(EXCERPT TO READ Opens)

Skip to main content

Utility for batch downloading (certain) pages from MediaWiki sites as printable PDFs.

Project description

mwpdfify

Batch download pages from MediaWiki sites (All pages or pages of a category) as printable PDFs.

Install / Run

pip install mwpdfify ...or clone repo and pip install . ...or directly download and run .py

There are two PDF rendering backends to choose from: pdfkit (default) or weasyprint. Use pip install -r requirements.txt to install both or choose one yourself. If using the former remember to also install wkhtmltopdf on your system.

Usage

  1. Get the full address of api.php in desired wiki. Typically it should be directly under the site's root (like /api.php). For Wikipedia it's /w/api.php; tell me if there are any other exceptions ;)
  2. (optional) If you want only a specific category, get its title (in the form of Category:XXX)
  3. Run the script. eg.:
    • mwpdfify https://lycoris-recoil.fandom.com/api.php - Download all pages (as in Special:AllPages) from Lycoris Recoil Fandom Wiki as PDF
    • mwpdfify https://wiki.archlinux.org/api.php -c Category:Installation_process - Download all pages under Category:Installation_process from ArchWiki as PDF

The downloaded PDFs should be avaliable in a folder marked with the site's domain name in the current directory.

(EXCERPT TO READ Closes)

### YOUR TASK:
Using the mwpdfify project description, explain in one or two sentences when the step marked "(optional)" under "Usage" is needed and what it involves.

(PROVIDED DATA Opens)

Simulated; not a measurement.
{"formula": "CdPuCl6", "space_group": "C2/m", "property": "relaxed structure and formation energy", "method": {"name": "r²SCAN+rVV10", "program": "dft", "known_error": "On compounds of Pa to Cm in our tests, with or without rVV10, it missed over 50 measured formation enthalpies by 0.07 to 0.08 eV per atom and 147 volumes by 2.2% on average."}, "notes": ["A learned potential took the relaxation's first steps, and DFT finished it. No distortion of lower symmetry was looked for, except any that an order of spins or orbitals brings, so the crystal may be unstable against one.", "The values with spin–orbit coupling rest on a further run, with no atom moved and the spins started along c. All the others leave it out. With Pa to Cm we haven't tested the coupling's effect on the formation energy against measurement, and it can differ much between functionals and between programs.", "The hull is built from a list of measured and predicted phases of these elements, in the same method. Most of those were relaxed by a learned potential and then loosely by DFT, which in a few left the potential's cell as it was.", "In our tests the cohesive energies of Th to Cm missed by up to 1 eV per atom.", "The density takes Pu's mass number as 244.", "A label such as Cl1 counts that element's sites, in the structure's order.", "Our list of phases has no other structure of this formula, so none was compared.", "A partly filled 5f shell has several states in r²SCAN, and a calculation can end in one that is up to 0.1 eV per atom above the lowest, with another gap and another ranking of the magnetic orders.", "The moments on plutonium are the spins alone, without the orbital moment, which opposes the spin and is usually as large or larger. The real moments on plutonium, and their order, may be quite different, or they may vanish.", "Plutonium has no stable isotope, so this crystal is radioactive.", "r²SCAN+rVV10 can choose the wrong magnetic order, or give one to a crystal that really has none."], "caution": "Some of these results are doubtful; see the notes after them.", "structure": {"cell": {"a": 6.504, "b": 10.872, "c": 6.504, "beta": 107.42}, "sites": [["Cd", "2a", 0, 0, 0], ["Pu", "2d", 0, 0.5, 0.5], ["Cl", "4i", 0.2521, 0, 0.7441], ["Cl", "8j", 0.2499, 0.3373, 0.7527]], "relaxed_in": "r²SCAN+rVV10", "before_relaxation": {"source": "a calculated one from the Alexandria database", "space_group": "C2/m", "cell": {"a": 6.583, "b": 12.368, "c": 6.575, "beta": 108.16}, "sites": [["Cd", "2a", 0, 0, 0], ["Pu", "2d", 0, 0.5, 0.5], ["Cl", "4i", 0.2588, 0, 0.7408], ["Cl", "8j", 0.2498, 0.355, 0.7501]]}}, "values": {"formation_energy_eV_per_atom": -1.833, "energy_above_hull_meV_per_atom": 47, "cohesive_energy_eV_per_atom": 3.45, "band_gap_eV": 1.11, "gap_is_direct": false, "least_direct_gap_eV": 1.21, "density_g_per_cm3": 4.31, "volume_Å3_per_atom": 27.43, "magnetic_order": "ferromagnetic", "kind_of_order_is_decided_in_this_method": false, "net_moment_μB_per_formula_unit": 4.0, "formation_energy_with_spin_orbit_eV_per_atom": -1.847, "band_gap_with_spin_orbit_eV": 1.14, "dimensions_of_bonding": 2, "is_polar": false, "nearest_neighbours_Å": {"Pu–Cl": 2.58, "Cd–Cl": 2.61}, "neighbours": {"Cd": "6 Cl (4 at 2.61 and 2 at 2.66 Å) [CdCl₆ octahedron, angles 85 to 95°]", "Pu": "6 Cl (2 at 2.58 and 4 at 2.62 Å) [PuCl₆ octahedron, angles 85 to 95°]", "Cl1": "1 Pu at 2.58 Å and 1 Cd at 2.66 Å", "Cl2": "1 Cd at 2.61 Å and 1 Pu at 2.62 Å"}, "shortest_distances_of_other_pairs_Å": {"Cd–Pu": 3.85}, "lowest_mixture_of_other_formulas": [{"formula": "PuCl4", "space_group": "C2/c", "share_of_atoms": 0.625, "formation_energy_eV_per_atom": -2.151, "structure_is_by_analogy": true}, {"formula": "CdCl2", "space_group": "R-3m", "share_of_atoms": 0.375, "formation_energy_eV_per_atom": -1.429, "structure_is_from": "the Materials Project"}], "energy_above_that_mixture_meV_per_atom": 47}, "notes_on_the_results": {"notes": ["The lowest orders that were compared lie within 1 meV per magnetic atom of each other, so in this method the crystal would order only below about 10 K, if at all, unless other pairs of spins couple more strongly.", "Through its 6 Cl, Cd shares edges with 2 Pu, and corners with 2 Pu. Through its 6 Cl, Pu shares edges with 2 Cd, and corners with 2 Cd.", "The strongest bonds, judged by their lengths, form layers, and the shortest contact between those is Cl–Cl at 3.67 Å.", "The formation energy is relative to hcp Cd, distorted δ-Pu (not its usual form, antiferromagnetic in r²SCAN+rVV10, unlike the real metal) and Cl₂ molecules.", "The magnetic order is undecided, since the lowest states are too close to rank with confidence.", "The band gap is indirect, from the zone-boundary point k = (0, 0, 0.5) to a point near k = (0.46, 0, −0.54). Both edges of the gap belong to the majority spin. The least direct gap within one spin lies at the zone-boundary point k = (0, 0, 0.5). r²SCAN puts the filled 5f levels of plutonium too high and the empty ones too low, so the real gap may be much wider than r²SCAN's, as it was by 1.5 to 2 eV in our tests of three dioxides. Here k is in the reciprocal axes of the conventional cell."]}, "run_times": {"relaxation_and_ground_state": ["The learned potential PET-OMat, first guess at the structure, which DFT may not use (8 atoms): 6 s on 4 vCPUs (AMD EPYC).", "r²SCAN+rVV10 single point, 12 runs (spin-polarised): from 26 s (8 atoms, 36 k-points, light settings) to 68 s (16 atoms, 15 k-points, light settings) on 4 vCPUs (Intel Xeon), summing to 9.1 min.", "r²SCAN+rVV10 single point, 6 runs (spin-polarised, light settings): from 9 s (8 atoms, 96 k-points) to 33 s (16 atoms, 18 k-points) on 16 vCPUs, summing to 2.4 min.", "r²SCAN+rVV10 relaxation, 6 runs (spin-polarised): from 58 s (8 atoms, 45 k-points, 4 steps) to 2.9 min (16 atoms, 96 k-points, 2 steps) on 16 vCPUs (Intel Xeon), summing to 12 min.", "r²SCAN+rVV10 single point with band energies, 2 runs (8 atoms, 192 k-points, spin-polarised): 37 s (bands at 16 k-points) and 53 s (bands at 84 k-points) on 16 vCPUs (Intel Xeon).", "r²SCAN+rVV10 single point with band energies (8 atoms, 3×3×3 k-mesh, bands at 12 k-points, spin-polarised): 84 s on 4 vCPUs (Intel Xeon).", "r²SCAN+rVV10+SOC single point with band energies (8 atoms, 3×3×3 k-mesh, bands at 12 k-points): 1.8 min on 16 vCPUs (Intel Xeon).", "Together these used 5.3 vCPU-hours."]}}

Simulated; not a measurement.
{"formula": "Cd0.75Ag0.25S", "space_group": "P6_3mc", "property": "random alloy", "of": {"alloy": "Cd1-xAgxS", "x": 0.25}, "method": {"name": "r²SCAN+rVV10 on a special quasirandom cell of 64 atoms, at 0 K and without the entropy of mixing", "program": "The DFT code, and icet 4.0 for the arrangement", "known_error": "We have no test on such alloys, and in our tests on eight alloys of two metals, the mixing energy missed the measured or fitted one by 17 meV per atom on average, and by 48 in Cu–Au."}, "notes": ["The distances are means over each shared site's 4 nearest atoms.", "The formation energy is relative to fcc Ag, hcp Cd and orthorhombic S₈."], "caution": "Some of these results are doubtful; see the notes after them.", "values": {"mixing_energy_meV_per_atom": 36.2, "interaction_parameter_eV_per_shared_site": 0.386, "formation_energy_eV_per_atom": -0.514, "net_spin_moment_μB_per_atom": 0.0, "density_g_per_cm3": 4.88, "volume_Å3_per_atom": 24.37, "volume_above_vegards_law_percent": 0.4, "mean_nearest_neighbour_distances_Å": {"Cd–S": 2.52, "Ag–S": 2.47}}, "structure": {"cell": {"a": 4.09, "c": 6.731}, "sites": [[{"Cd": 0.75, "Ag": 0.25}, "2b", "1/3", "2/3", 0], ["S", "2b", "1/3", "2/3", 0.3729]], "relaxed_in": "r²SCAN+rVV10", "starting_structure": "one between the relaxed CdS and AgS, both begun in the structure of CdS, which is a measured one from the Crystallography Open Database"}, "ground_state": {"method": "r²SCAN+rVV10", "program": "dft", "energy_above_hull_meV_per_atom": 100}, "notes_on_the_results": {"notes": ["The cell has no gap in r²SCAN+rVV10, so HSE06 wasn't run.", "Among measured and predicted phases the hull is of CdS (P6_3mc), AgS2 (Pa-3) and Ag2S (P2_1/c), and lies 64 meV per atom below the end members in this structure, from which the mixing energy is taken.", "The mixing energy takes the end members on the cell's own k-points, and would be 36.0 meV per atom with them on their usual meshes. In our tests on small cells of metals, the k-points left errors of up to 4 meV per atom in the mixing energy.", "Neither end member was found to have moments, and the cell was started with parallel spins on Ag. Another cell, which was started without spin, gave a mixing energy of 36.2 meV per atom, at x = 0.25. No other start was tried, so a lower state may exist.", "The cell ended with next to no moment.", "The structure is the supercell's average, in CdS's symmetry, and the atoms lie up to 0.13 Å from its sites. A learned potential took the relaxation's first steps, and DFT finished it."]}, "run_times": {"this_property": ["r²SCAN+rVV10 single point, 2 runs (4 atoms): 6 s (144 k-points, spin-polarised) and 7 s (486 k-points) on 4 vCPUs (AMD EPYC).", "r²SCAN+rVV10 relaxation (4 atoms, 144 k-points, 5 steps): 4 s on 4 vCPUs (AMD EPYC 9R45).", "r²SCAN+rVV10 single point with band energies, 2 runs (4 atoms, 144 k-points): 6 s (bands at 3 k-points) and 7 s (bands at 64 k-points) on 4 vCPUs (AMD EPYC).", "The learned potential PET-MAD, first guess at the structure, which DFT may not use (4 atoms): 11 s on 4 vCPUs (AMD EPYC).", "r²SCAN+rVV10 single point, 11 runs: from 5 s (4 atoms, 405 k-points, light settings) to 17 s (4 atoms, 1,024 k-points) on 4 vCPUs (AMD EPYC), summing to 1.8 min.", "r²SCAN+rVV10 single point, 4 runs: from 7 s (8 atoms, 250 k-points, spin-polarised, light settings) to 2.9 min (64 atoms, 4×4×4 k-mesh) on 16 vCPUs (AMD EPYC), summing to 5.7 min.", "r²SCAN+rVV10 relaxation (4 atoms, 600 k-points, 5 steps): 11 s on 4 vCPUs (AMD EPYC).", "r²SCAN+rVV10 relaxation, 4 runs: from 14 s (4 atoms, 2,890 k-points, 5 steps) to 9.6 min (64 atoms, 3×3×3 k-mesh, spin-polarised, 5 steps) on 16 vCPUs (AMD EPYC), summing to 20 min.", "r²SCAN+rVV10 single point with band energies (4 atoms, 600 k-points, bands at 218 k-points): 13 s on 4 vCPUs (AMD EPYC).", "The learned potential PET-OMat, relaxations of the shaken end members, with the choice of their supercell (64 atoms): 36 s on 4 vCPUs (AMD EPYC).", "icet and the learned potential PET-OMat, search for a special quasirandom structure, and its relaxation to start DFT from (64 atoms): 39 s on 4 vCPUs (AMD EPYC).", "Together these used 7.2 vCPU-hours.", "Its runs, timed or not, include those on its pure end members."]}}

(PROVIDED DATA Closes)

### RESPONSE:
The step is needed only if you want a specific category. It involves getting that category's title, in the form of Category:XXX.